3. Teleseismic Body Wave Attenuation and Diffraction.

Author

Hwang, Yong Keun

Subjects

Body-wave Attenuation in the Mantle, The Effect of Wavefront Healing on the Resolution of Plume Tails in the Lower Mantle

Abstract

Using available digital seismic stations deployed since the 1980’s, the largest data set based on broadband waveforms among studies on body-wave attenuation (t*) and quality factor (Q) are used in this thesis. The use of nearly 300,000 measurements of body-wave spectral ratio from globally distributed stations renders better constraints of t* and Q variations with higher spatial and depth resolutions in the mantle than have been previously available. The maps of body-wave t* correlate well with the variations of t* computed from the most recent surface-wave Q model QRFSI12 indicating that body-wave and surface-wave t* reflect the same intrinsic attenuation even though these waves sample the upper mantle entirely differently. The high correlation between body-wave t* maps and the t* inferred from a thermal interpretation of shear-wave velocity tomography S20RTS suggests that temperature controls both variations in attenuation and velocity in the upper mantle. The distance variations of P- and S-wave t* (t*P and t*S) are inverted for a radial profile of the quality factor Qμ in the lower mantle. On average, t*P and t*S increase by about 0.2 s and 0.7 s, respectively, between epicentral distances of 30 degree and 97 degree. The body-wave spectra are explained best if Qμ increases in the lower mantle with the rate of 0.1/km. The relatively strong increase of t*S compare to t*P (t*S ~ 4 t*P ) suggests that intrinsic attenuation is the cause of the overall trend in our data.
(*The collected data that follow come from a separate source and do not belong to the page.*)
DFT results

PBE+D3(BJ) run on ordered PtS₀.₅Se₁.₅ (space group P2/m), two-dimensional crystal, thickness of 2 layers finished: cleavage energy = 0.66 J/m²
PET-OMAD-S+D3(BJ) (machine-learned potential) run on InSbSeTe₂ (space group R3m), two-dimensional crystal, thickness of 2 layers finished: cleavage energy = 0.76 J/m²
PET-OMat-S+D3(BJ) (machine-learned potential) run on AlCl₃ (space group C2/m), two-dimensional crystal, thickness 1 layer finished: cleavage energy = 0.19 J/m²
r2SCAN+D3(BJ) run on ordered InSe₀.₇₅S₀.₂₅ (space group Cm), two-dimensional crystal, thickness of 2 layers finished: cleavage energy = 0.25 J/m²
DFT-LDA run on ScFeCl₆ (space group R3), two-dimensional crystal, thickness 1 layer finished: cleavage energy = 0.17 J/m²
SevenNet-0+D3(BJ) (machine-learned potential) run on InGaSSe (space group R3m), two-dimensional crystal, thickness of 2 layers finished: cleavage energy = 0.31 J/m²
PBE+D3(BJ) run on ordered In₀.₅Ga₀.₅Se (space group Cm), two-dimensional crystal, thickness 1 layer finished: cleavage energy = 0.29 J/m²
PET-OMat-S+D3(BJ) (machine-learned potential) run on BiSbSe₃ (space group R3m), two-dimensional crystal, thickness of 2 layers finished: cleavage energy = 0.38 J/m²
PET-OMAD-S+D3(BJ) (machine-learned potential) run on 2H-SnS2 (space group P-3m1), sheet, 3 layers finished: cleavage energy = 0.53 J/m²
PBE+D3(BJ) run on WSeS (space group P3̄m1), two-dimensional crystal, thickness of 3 layers finished: cleavage energy = 0.60 J/m²
PBE+D3(BJ) run on PbO (space group Pmn21), sheet, 1 layer finished: cleavage energy = 0.40 J/m²
PBE+D3(BJ) run on CeLaTeI₂ (space group R3m), two-dimensional crystal, thickness of 2 layers finished: cleavage energy = 0.25 J/m²
PBE+D3(BJ) run on ZrSnS4 (space group P2/m), sheet, 2 layers finished: cleavage energy = 0.37 J/m²
PET-OMat-S+D3(BJ) (machine-learned potential) run on ordered InSe₀.₅S₀.₅ (space group R3m), two-dimensional crystal, thickness of 4 layers finished: cleavage energy = 0.31 J/m²
rVV10 run on ordered W₀.₅Mo₀.₅O₃ (space group Amm2), two-dimensional crystal, thickness of 2 layers finished: cleavage energy = 0.45 J/m²
DFT-LDA run on Janus SnSSe (space group P3m1), sheet, 2 layers finished: cleavage energy = 0.19 J/m²
PBE+D3(BJ) run on 1T-TaS2 (space group P-3m1), sheet, 3 layers finished: cleavage energy = 0.62 J/m²
PBE+D3(BJ) run on Bi₂O₂BrCl (space group Imma), two-dimensional crystal, thickness of 2 layers finished: cleavage energy = 0.36 J/m²
DFT-LDA run on In₂GaTe₄ (space group P3m1), two-dimensional crystal, thickness 1 layer finished: cleavage energy = 0.31 J/m²
DFT-LDA run on ZrTe₂ (space group P3̄m1), two-dimensional crystal, thickness of 2 layers finished: cleavage energy = 0.37 J/m²
MACE-MPA-0+D3(BJ) (machine-learned potential) run on α-TiNBr (space group Pmmn), sheet, 2 layers finished: cleavage energy = 0.26 J/m²
PBE+D3(BJ) run on ordered Mg₀.₅Cd₀.₅Cl₂ (space group C2/m), two-dimensional crystal, thickness of 2 layers finished: cleavage energy = 0.20 J/m²
r2SCAN+D3(BJ) run on BiSb₃Se₃Te₃ (space group Cm), two-dimensional crystal, thickness 1 layer finished: cleavage energy = 0.33 J/m²
DFT-LDA run on LiOH (space group P4/nmm), two-dimensional crystal, thickness of 2 layers finished: cleavage energy = 0.32 J/m²
PET-OMAD-S+D3(BJ) (machine-learned potential) run on gamma-ZnCl₂, two-dimensional crystal, thickness of 2 layers finished: cleavage energy = 0.27 J/m²
PBE+D3(BJ) run on ZrSSe (space group P3̄m1), two-dimensional crystal, thickness 1 layer finished: cleavage energy = 0.44 J/m²
DFT-LDA run on PbZnTe₂ (space group P6₃mc), two-dimensional crystal, thickness 1 layer finished: cleavage energy = 0.19 J/m²
r2SCAN+D3(BJ) run on WMoS₂Se₂ (space group Pm), two-dimensional crystal, thickness 1 layer finished: cleavage energy = 0.46 J/m²
rev-vdW-DF2 run on C (space group R-3m), sheet, 3 layers finished: cleavage energy = 0.36 J/m²
PBE+D3(BJ) run on 2H-NbS₂, two-dimensional crystal, thickness of 2 layers finished: cleavage energy = 0.54 J/m²
rVV10 run on α-GeSe (space group Pnma), sheet, 3 layers finished: cleavage energy = 0.50 J/m²
rev-vdW-DF2 run on beta-GaS (space group P6₃/mmc), two-dimensional crystal, thickness of 2 layers finished: cleavage energy = 0.27 J/m²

Calculated properties

α-quartz germania by LDA → theoretical widest gap near the Fermi level 3.088 eV, theoretical gap between filled and empty levels 3.088 eV; vs observed: band gap = 6.6 eV (hexagonal, quartz type)
Ba3InSe4Br (space group Fmmm), Br-site I (I_Br), 1-in-4 replacement by HSE06 → theoretical widest gap near the Fermi level 3.128 eV, theoretical gap between filled and empty levels 3.128 eV
Bi5SbS4Te5 (space group P3m1) by HSE06+D3(BJ) → theoretical widest gap near the Fermi level 0.462 eV, theoretical gap between filled and empty levels 0.462 eV
PtTeCl2 (space group P21/m) by DD-RSH-CAM → theoretical widest gap near the Fermi level 2.355 eV, theoretical gap between filled and empty levels 2.355 eV
In2SSe2 (space group I41md), In-site Ti (Ti_In), 1-in-12 replacement by PBEsol → theoretical widest gap near the Fermi level 0.992 eV, theoretical gap between filled and empty levels 0.000 eV
Mg2MoInO6 (space group R3), Mg-site Ca (Ca_Mg) (site 1 of 2), 1-in-8 replacement by PBE0-1/3 (remark: doubtful: the run may have ended in a false, metastable or unconverged electronic or spin state) → theoretical widest gap near the Fermi level 1.885 eV, theoretical gap between filled and empty levels 0.000 eV
TlGeSbBr6 (space group P312), neutral native Br interstitial (Br_i), cell size N_atoms = 27 by HSE06 → theoretical widest gap near the Fermi level 2.866 eV, theoretical gap between filled and empty levels 0.000 eV
SrP2 (space group P21/c), Sn substituting for P (site 1 of 3), 1 in 24 by r2SCAN → theoretical widest gap near the Fermi level 0.697 eV, theoretical gap between filled and empty levels 0.000 eV; vs observed: undoped SrP2 (P21/c): band gap = 1.3 eV (UV-vis spectroscopy)
Th2S2SeH2, Th-site Ce (Ce_Th) in a sheet, dopant: Ce, 12.5% by HISS → theoretical widest gap near the Fermi level 2.653 eV, theoretical gap between filled and empty levels 2.653 eV
CaZn2P2 (space group P-3m1) by PBEsol → theoretical widest gap near the Fermi level 0.720 eV, theoretical gap between filled and empty levels 0.720 eV
Ag6TaNbTe8 (space group P-4m2), Ag-site Mn (Mn_Ag) (site 1 of 3), 1-in-12 replacement by DSH (remark: doubtful) → theoretical widest gap near the Fermi level 0.765 eV, theoretical gap between filled and empty levels 0.765 eV
Sn6SiO8 (space group I-4m2), Sn-site Cd (Cd_Sn), 1-in-12 replacement by ωB97X → theoretical widest gap near the Fermi level 6.043 eV, theoretical gap between filled and empty levels 6.043 eV
CrPO5 (space group Cc), Cr-site Mo (Mo_Cr), 1-in-4 replacement by HSE06 → theoretical widest gap near the Fermi level 2.181 eV, theoretical gap between filled and empty levels 2.181 eV, net spin moment of the cell 4 μB, largest spin moment on one atom 1.666 μB
CaRuO4 (space group I41/amd) by HSEsol → theoretical widest gap near the Fermi level 2.354 eV, theoretical gap between filled and empty levels 2.354 eV, largest spin moment on one atom 0.911 μB
MgAl2Se4 (space group I-42m), Se-site Sb (Sb_Se), 1-in-20 replacement by PBE0 → theoretical widest gap near the Fermi level 2.052 eV, theoretical gap between filled and empty levels 2.052 eV, net spin moment of the cell 1 μB, largest spin moment on one atom 0.351 μB
Al5NP4 (space group I-4), neutral P on the Al site (P_Al) (next to 4 P), cell size N_atoms = 30 by PBEsol → theoretical widest gap near the Fermi level 1.299 eV, theoretical gap between filled and empty levels 0.000 eV
Ga4Se3S (space group Pmn21) by DD-PBE0 → theoretical widest gap near the Fermi level 1.994 eV, theoretical gap between filled and empty levels 1.994 eV
MgZn6Se5Te2 (space group R3m), neutral Se vacancy (site 4 of 5), 42-atom cell by OFR2 → theoretical widest gap near the Fermi level 0.690 eV, theoretical gap between filled and empty levels 0.690 eV
Ga2SnI6 (space group R3) by rVV10 → theoretical widest gap near the Fermi level 1.607 eV, theoretical gap between filled and empty levels 1.607 eV
MnWO4 (space group Cmcm), neutral W vacancy, 36-atom cell by HSE06 (remark: not the ground state; doubtful) → theoretical widest gap near the Fermi level 1.638 eV, theoretical gap between filled and empty levels 1.638 eV, net spin moment of the cell 26 μB, largest spin moment on one atom 4.394 μB
Li4TeO5 (space group P-1), O-site N (N_O) (site 5 of 5), 1-in-20 replacement by r2SCAN → theoretical widest gap near the Fermi level 1.647 eV, theoretical gap between filled and empty levels 1.647 eV
RbLiMoO4 (space group Cc), Na substituting for Li, 1 in 4 by HISS → theoretical widest gap near the Fermi level 7.164 eV, theoretical gap between filled and empty levels 7.164 eV
VPO4F (space group P-1), neutral P vacancy (Vac_P), cell size N_atoms = 28 by PBE0-1/3 (remark: doubtful) → theoretical widest gap near the Fermi level 3.116 eV
CsICl6 (space group R-3m) by DD-RSH-CAM → theoretical widest gap near the Fermi level 3.893 eV, theoretical gap between filled and empty levels 3.893 eV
compound	symmetry	case	method	remark	result
bond scission of adsorbed CHCHCHCHC that gives CHCHCCHC* and H* on cobalt (0001)	-	-	rev-vdW-DF2	-	d(C–H) at the transition state for the bond being cleaved 1.63 Å; ν‡ (magnitude of the imaginary frequency, fixed slab) 816 cm-1; q_ads(TS), net Bader charge -1.28 e; zero-point vibrational energy correction to the forward reaction barrier -0.17 eV
amorphous HfO2 surface with an OH density of 6.7 nm⁻²	-	methoxo(methyl)bis(methylcyclopentadienyl)hafnium adsorbed on a full inhibitor layer of trimethoxy(propyl)silane (bound by Si(nPr)(OMe)3 + H* → SiC5H13O2* + CH4O; 2.5 per nm²), less one molecule per cell,, 1.19 nm² cell	transition-state theory on HSE06-D3(BJ)//r²SCAN+rVV10	not checked against measurements; one patch of a glass that a learned potential made; with estimated vibrations	molecular desorption activation energy from the local Arrhenius slope at 250 °C 1.10 eV; log10 of the molecular desorption rate constant in s⁻¹ at 150 °C 5.7; log10 of the molecular desorption rate constant in s⁻¹ at 250 °C 8.2; log10 of the molecular desorption rate constant in s⁻¹ at 350 °C 9.9
clean Si0.5Ge0.5(001)-2×1	-	band of the Si-H stretch of SiH bonded to two Ge and Si (one mode per cell) at the reacting site after the step GeH4(g) → GeH3* + H* (at the two atoms of one dimer (bare Si and bare Si)), 2.5 nm² cell	DFT (PBEsol)	the product may have lower forms	mean length of the bonds involved in the stretch 1.508 Å
amorphous indium gallium zinc oxide with an atomic ratio of In:Ga:Zn = 2:1:3	-	In atom (bonded to 6 O at 2.07 to 2.36 Å), defect-free, quenched sample 1	LAK on r²SCAN geometries	such values missed their lab check, which had only other elements; a learned potential made the glass	nuclear quadrupole interaction constant C_Q(¹¹⁵In) -220 MHz
reaction [Hf(OH)6]²⁻ + C4H6O6 ⇌ [Hf(C4H3O6)(OH)3(H2O)]²⁻ + 2 H2O in aqueous solution	-	ligand, in any protonation state: L-tartrate	ωB97M-V/SMD//B3LYP-D4 with no outer waters	not checked against measurements, and ωB97M-V/SMD's mean absolute error on binding constants is 8.1 log units	logarithmic equilibrium constant log K at 25 °C 22.8; ΔG° of reaction at 25 °C -130.2 kJ mol⁻¹
α-Al2O3	No. 167	lanthanum–vacancy complex (La_Al–V_O), charge 0, atom: O with 3 Al at 1.83 to 1.92 Å and 1 La at 2.58 Å, 2.6 Å from the defect	r²SCAN ΔSCF	such values missed their lab check	ΔBE(O 1s) vs. defect-free bulk -0.68 eV; initial-state term of ΔEB(O 1s) (defective minus perfect crystal) -0.54 eV; final-state term of the O 1s CLS (referenced to the defect-free bulk) -0.14 eV
cubic Sc2O3	-	substitutional aluminum impurity at the scandium site (Al_Sc), on the 8a site with 6 O neighbours at a mean 2.12 Å, with the pure elements as reservoirs	HSE06 hybrid DFT	a hybrid suits this metal reservoir poorly; not checked against measurements	formation energy ΔEf with the Fermi level at the center of the bandgap 2.17 eV; most stable charge state with the Fermi level at midgap 0.00 e; formation energy E_f of the defect with charge +2 for a Fermi level at the top of the valence band 1.13 eV; formation energy E_f of the defect with charge 0 for a Fermi level at the top of the valence band 2.17 eV
InGaZnO4 with an amorphous structure	-	O atom (neighbours Ga at 1.87 Å (which has 4 O), Zn at 1.93 Å (4 O), In at 2.08 Å (5 O); 2.76 Å from the defect) at an O vacancy (charge +2; the missing O was bonded to 2 In and 1 Zn; nearest metals Zn at 2.0 Å, In at 2.1 Å, In at 2.3 Å, Zn at 2.7 Å and Zn at 3.1 Å), 1 eV broadening, energy scale calibrated to ZnO's measured peak	LAK with a full core hole on r²SCAN geometries	not checked against measurements; a learned potential made the glass	O K-edge σ_abs at peak 1 of 3 1.01 Mb; σ_abs at O K-edge peak 2 of 3 0.91 Mb; absolute height of the 3rd of 3 oxygen K-edge absorption peaks 0.49 Mb
MgO	-	substitutional gold impurity at the magnesium site (Au_Mg), charge -1	r2SCAN meta-GGA	-	d_Au–O (6 nearest O) 2.34 Å; radial force constant kr between Au and each of its 6 nearest O neighbours 4.6 eV/Å²
Ru	No. 194	free-standing 0.94 nm diameter [10-10] nanowire, 24 atoms per repeat	PBEsol + non-self-consistent spin-orbit coupling on rescaled r²SCAN geometries	functionals differ widely on its moments	N(EF) 1.75 states/(eV atom)
4H-SiC	P63mc	interstitial H, in the lowest form on its migration path	HSE06 hybrid DFT	a rival form or path lies close; not checked against measurements	lowest of the three principal elastic dipole components, charge -1, Fermi level pinned to the VBM (positive = lattice dilation) 2.2 eV; elastic dipole P_mid (intermediate eigenvalue, positive for outward expansion of the crystal), charge -1, EF = VBM 2.2 eV; maximum principal elastic dipole, charge -1, EF − E_VBM = 0 (positive for expansion) 7.0 eV
aqueous species Ru(C7H6N2)(OH)(H2O)4²⁺	-	octahedral, doublet, ligand bound by 1 ring N, protonated at ring N; ligand, in any protonation state: benzimidazole	B3LYP-D4/C-PCM with 12 explicit outer waters	-	mean Ru–N_ring bond distance 2.035 Å; d_avg(Ru–OH) 1.963 Å; Ru–water bond distance (avg.) 2.101 Å; no. of H-bonds donated to outer H₂O 10; number of HOH···solute hydrogen bonds from the outer waters 2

The ratio of P- and S-wave quality factor determined in this thesis (QP/Qμ = 2.27) confirms that intrinsic attenuation occurs mostly in shear and that bulk attenuation is negligible in the mantle. Finally, the delay of seismic waves which traversed numerical mantle plumes are calculated in this thesis for the first time. High-resolution numerical simulations of mantle plume are used to investigate the effects of numerical plumes on waveforms. The measurements of wave front delay demonstrate that the delay of shear-waves by plume tails at depths larger than 1000 km are immeasurably small (< 0.2 s) at seismic periods commonly used in waveform analysis.

Published

2011